- **Goal of the exercise**
The full data, repeated exactly, is the only answer needed.

- **Material provided**
■ ■ ■ ■ ■ ■ ■

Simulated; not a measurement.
{"formula": "CuFe2Rh3S8", "space_group": "R3m", "property": "band gap", "method": {"name": "HSE06, without phonons or spin–orbit coupling", "program": "dft", "known_error": "In our tests on 44 magnetic insulators of 3d metals, HSE06 missed the measured gap, mostly an edge of absorption, by 0.7 eV on average, and was usually too wide."}, "notes": ["The least direct gap is taken within one spin.", "HSE06 can open a false gap in a magnetic chalcogenide, pnictide or intermetallic compound of V, Cr, Fe, Co or Ni that is really a metal, or make a real gap far too wide: in one of our tests three times the measured one.", "Coordinates of k are in the reciprocal axes of the conventional cell.", "The remaining notes are on the crystal's structure and ground state.", "r²SCAN's large moments can open a gap in a chalcogenide or pnictide of Fe, Co or Ni that is really a metal, as FeSe is, though a real gap may also be over twice as wide.", "r²SCAN can choose the wrong magnetic order, or give one to a crystal that really has none."], "caution": "The crystal's structure or ground state is in some doubt; see the notes after the results.", "values": {"band_gap_eV": 0.73, "gap_type": "indirect", "valence_top_at": "Γ", "conduction_bottom_at": "zone-boundary point k = (0, 0.5, 1)", "least_direct_gap_eV": 1.08, "least_direct_gap_at": "zone-boundary point k = (0, 0.5, 1)"}, "structure": {"cell": {"a": 7.048, "c": 16.638}, "sites": [["Cu", "3a", 0, 0, 0], ["Fe", "3a", 0, 0, 0.2424], ["Fe", "3a", 0, 0, 0.6398], ["Rh", "9b", 0.168, 0.832, 0.4563], ["S", "3a", 0, 0, 0.3821], ["S", "3a", 0, 0, 0.8636], ["S", "9b", 0.1601, 0.8399, 0.7129], ["S", "9b", 0.1785, 0.8215, 0.205]], "relaxed_in": "r²SCAN", "starting_structure": "a calculated one from the Alexandria database"}, "ground_state": {"method": "r²SCAN", "program": "dft", "energy_above_hull_meV_per_atom": 11, "band_gap_eV": 0.33, "magnetic_order": "ferrimagnetic"}, "notes_on_the_results": {"notes": ["Both edges belong to the spin of the negative moments.", "The remaining notes are on the crystal's structure and ground state.", "The crystal's relaxation moved far from the starting structure."]}, "run_times": {"this_property": ["HSE06 single point with band energies (14 atoms, 3×3×3 k-mesh, bands at 9 k-points, spin-polarised): 67 s on 16 vCPUs (AMD EPYC).", "PBEsol+U single point, 4 runs (14 atoms, 16 k-points, spin-polarised): 16 s to 2.9 min each on 4 vCPUs (AMD EPYC), summing to 5.0 min.", "PBEsol+U search for the lowest filling of the orbitals (14 atoms, 16 k-points, spin-polarised, light settings): 70 s on 4 vCPUs (AMD EPYC).", "PBEsol+U single point, 3 runs (14 atoms, 16 k-points, spin-polarised): 16 to 61 s each on 4 vCPUs (AMD EPYC), summing to 97 s.", "HSE06 single point with band energies (14 atoms, 3×3×3 k-mesh, bands at 9 k-points, spin-polarised): 5.8 min on 16 vCPUs (AMD EPYC).", "Together these used 2.4 vCPU-hours."]}}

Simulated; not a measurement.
{"formula": "Rb2ThO3", "space_group": "C2/m", "property": "effective masses", "method": {"name": "r²SCAN without spin–orbit coupling or phonons, as the bare bands' conductivity masses, averaged over each edge's carriers at 300 K", "program": "The DFT code and BoltzTraP2 26.3.1"}, "notes": ["A carrier's mass is the harmonic mean over directions.", "The distance to the next band is the least at one k-point, among the states within 0.1 eV of the edge.", "In reality an actinide's 5f bands are much changed by spin–orbit coupling and by correlation, which are left out, so the figures for any edge that is made of them are only a rough guide.", "Coordinates of k are in the reciprocal axes of the conventional cell.", "The remaining notes are on the crystal's structure and ground state.", "The gap in r²SCAN is typically 20 to 30% too narrow, by our tests.", "With spin–orbit coupling a gap in r²SCAN is usually too narrow, so it needn't be nearer the real one than the gap without."], "caution": "Some of these results are doubtful; see the notes after them.", "structure": {"cell": {"a": 6.529, "b": 11.261, "c": 6.974, "beta": 108.59}, "sites": [["Rb", "2a", 0, 0, 0], ["Rb", "2d", 0, 0.5, 0.5], ["Rb", "4g", 0, 0.3444, 0], ["Th", "4h", 0, 0.1672, 0.5], ["O", "4i", 0.1706, 0, 0.6866], ["O", "8j", 0.2368, 0.1977, 0.3104]], "relaxed_in": "r²SCAN", "starting_structure": "a calculated one from the Alexandria database"}, "values": {"electron_mass_mₑ": 0.5, "electron_masses_by_direction_mₑ": {"at 3° from a": 0.48, "at 3° from the normal to the ab plane": 0.51, "along b": 0.52}, "electron_density_of_states_mass_mₑ": 0.49, "effective_density_of_conduction_states_at_300_K_per_cm3": 8.6e+18, "conduction_bottom_at": "Γ", "distance_to_the_next_conduction_band_eV": 1.33, "hole_mass_mₑ": 3.9, "hole_masses_by_direction_mₑ": {"at 11° from the normal to the bc plane": 3.4, "along b": 3.4, "at 11° from c": 5.7}, "hole_density_of_states_mass_mₑ": 8.3, "effective_density_of_valence_states_at_300_K_per_cm3": 6e+20, "valence_top_at": "zone-boundary point k = (0.5, 0.5, −0.5)", "distance_to_the_next_valence_band_eV": 0.01}, "ground_state": {"method": "r²SCAN", "program": "dft", "energy_above_hull_meV_per_atom": 0, "magnetic_order": "none"}, "notes_on_the_results": {"on_the_method": {"known_error": "We have no test on bands as narrow as its holes', whose masses depend strongly on the functional, and whose real carriers often hop as small polarons."}}, "run_times": {"this_property": ["r²SCAN single point with band energies, 5 runs (12 atoms, 36 k-points): from 7 s (bands at 290 k-points) to 18 s (bands at 320 k-points) on 16 vCPUs, summing to 64 s.", "BoltzTraP2, band interpolation and Boltzmann transport (12 atoms, 7 bands, 586 irreducible k-points): 8 s on 4 vCPUs (Intel Xeon).", "Together these used 18 vCPU-minutes."]}}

■ ■ ■ ■ ■ ■ ■

- **Response**
Simulated; not a measurement.
{"formula": "CuFe2Rh3S8", "space_group": "R3m", "property": "band gap", "method": {"name": "HSE06, without phonons or spin–orbit coupling", "program": "dft", "known_error": "In our tests on 44 magnetic insulators of 3d metals, HSE06 missed the measured gap, mostly an edge of absorption, by 0.7 eV on average, and was usually too wide."}, "notes": ["The least direct gap is taken within one spin.", "HSE06 can open a false gap in a magnetic chalcogenide, pnictide or intermetallic compound of V, Cr, Fe, Co or Ni that is really a metal, or make a real gap far too wide: in one of our tests three times the measured one.", "Coordinates of k are in the reciprocal axes of the conventional cell.", "The remaining notes are on the crystal's structure and ground state.", "r²SCAN's large moments can open a gap in a chalcogenide or pnictide of Fe, Co or Ni that is really a metal, as FeSe is, though a real gap may also be over twice as wide.", "r²SCAN can choose the wrong magnetic order, or give one to a crystal that really has none."], "caution": "The crystal's structure or ground state is in some doubt; see the notes after the results.", "values": {"band_gap_eV": 0.73, "gap_type": "indirect", "valence_top_at": "Γ", "conduction_bottom_at": "zone-boundary point k = (0, 0.5, 1)", "least_direct_gap_eV": 1.08, "least_direct_gap_at": "zone-boundary point k = (0, 0.5, 1)"}, "structure": {"cell": {"a": 7.048, "c": 16.638}, "sites": [["Cu", "3a", 0, 0, 0], ["Fe", "3a", 0, 0, 0.2424], ["Fe", "3a", 0, 0, 0.6398], ["Rh", "9b", 0.168, 0.832, 0.4563], ["S", "3a", 0, 0, 0.3821], ["S", "3a", 0, 0, 0.8636], ["S", "9b", 0.1601, 0.8399, 0.7129], ["S", "9b", 0.1785, 0.8215, 0.205]], "relaxed_in": "r²SCAN", "starting_structure": "a calculated one from the Alexandria database"}, "ground_state": {"method": "r²SCAN", "program": "dft", "energy_above_hull_meV_per_atom": 11, "band_gap_eV": 0.33, "magnetic_order": "ferrimagnetic"}, "notes_on_the_results": {"notes": ["Both edges belong to the spin of the negative moments.", "The remaining notes are on the crystal's structure and ground state.", "The crystal's relaxation moved far from the starting structure."]}, "run_times": {"this_property": ["HSE06 single point with band energies (14 atoms, 3×3×3 k-mesh, bands at 9 k-points, spin-polarised): 67 s on 16 vCPUs (AMD EPYC).", "PBEsol+U single point, 4 runs (14 atoms, 16 k-points, spin-polarised): 16 s to 2.9 min each on 4 vCPUs (AMD EPYC), summing to 5.0 min.", "PBEsol+U search for the lowest filling of the orbitals (14 atoms, 16 k-points, spin-polarised, light settings): 70 s on 4 vCPUs (AMD EPYC).", "PBEsol+U single point, 3 runs (14 atoms, 16 k-points, spin-polarised): 16 to 61 s each on 4 vCPUs (AMD EPYC), summing to 97 s.", "HSE06 single point with band energies (14 atoms, 3×3×3 k-mesh, bands at 9 k-points, spin-polarised): 5.8 min on 16 vCPUs (AMD EPYC).", "Together these used 2.4 vCPU-hours."]}}

Simulated; not a measurement.
{"formula": "Rb2ThO3", "space_group": "C2/m", "property": "effective masses", "method": {"name": "r²SCAN without spin–orbit coupling or phonons, as the bare bands' conductivity masses, averaged over each edge's carriers at 300 K", "program": "The DFT code and BoltzTraP2 26.3.1"}, "notes": ["A carrier's mass is the harmonic mean over directions.", "The distance to the next band is the least at one k-point, among the states within 0.1 eV of the edge.", "In reality an actinide's 5f bands are much changed by spin–orbit coupling and by correlation, which are left out, so the figures for any edge that is made of them are only a rough guide.", "Coordinates of k are in the reciprocal axes of the conventional cell.", "The remaining notes are on the crystal's structure and ground state.", "The gap in r²SCAN is typically 20 to 30% too narrow, by our tests.", "With spin–orbit coupling a gap in r²SCAN is usually too narrow, so it needn't be nearer the real one than the gap without."], "caution": "Some of these results are doubtful; see the notes after them.", "structure": {"cell": {"a": 6.529, "b": 11.261, "c": 6.974, "beta": 108.59}, "sites": [["Rb", "2a", 0, 0, 0], ["Rb", "2d", 0, 0.5, 0.5], ["Rb", "4g", 0, 0.3444, 0], ["Th", "4h", 0, 0.1672, 0.5], ["O", "4i", 0.1706, 0, 0.6866], ["O", "8j", 0.2368, 0.1977, 0.3104]], "relaxed_in": "r²SCAN", "starting_structure": "a calculated one from the Alexandria database"}, "values": {"electron_mass_mₑ": 0.5, "electron_masses_by_direction_mₑ": {"at 3° from a": 0.48, "at 3° from the normal to the ab plane": 0.51, "along b": 0.52}, "electron_density_of_states_mass_mₑ": 0.49, "effective_density_of_conduction_states_at_300_K_per_cm3": 8.6e+18, "conduction_bottom_at": "Γ", "distance_to_the_next_conduction_band_eV": 1.33, "hole_mass_mₑ": 3.9, "hole_masses_by_direction_mₑ": {"at 11° from the normal to the bc plane": 3.4, "along b": 3.4, "at 11° from c": 5.7}, "hole_density_of_states_mass_mₑ": 8.3, "effective_density_of_valence_states_at_300_K_per_cm3": 6e+20, "valence_top_at": "zone-boundary point k = (0.5, 0.5, −0.5)", "distance_to_the_next_valence_band_eV": 0.01}, "ground_state": {"method": "r²SCAN", "program": "dft", "energy_above_hull_meV_per_atom": 0, "magnetic_order": "none"}, "notes_on_the_results": {"on_the_method": {"known_error": "We have no test on bands as narrow as its holes', whose masses depend strongly on the functional, and whose real carriers often hop as small polarons."}}, "run_times": {"this_property": ["r²SCAN single point with band energies, 5 runs (12 atoms, 36 k-points): from 7 s (bands at 290 k-points) to 18 s (bands at 320 k-points) on 16 vCPUs, summing to 64 s.", "BoltzTraP2, band interpolation and Boltzmann transport (12 atoms, 7 bands, 586 irreducible k-points): 8 s on 4 vCPUs (Intel Xeon).", "Together these used 18 vCPU-minutes."]}}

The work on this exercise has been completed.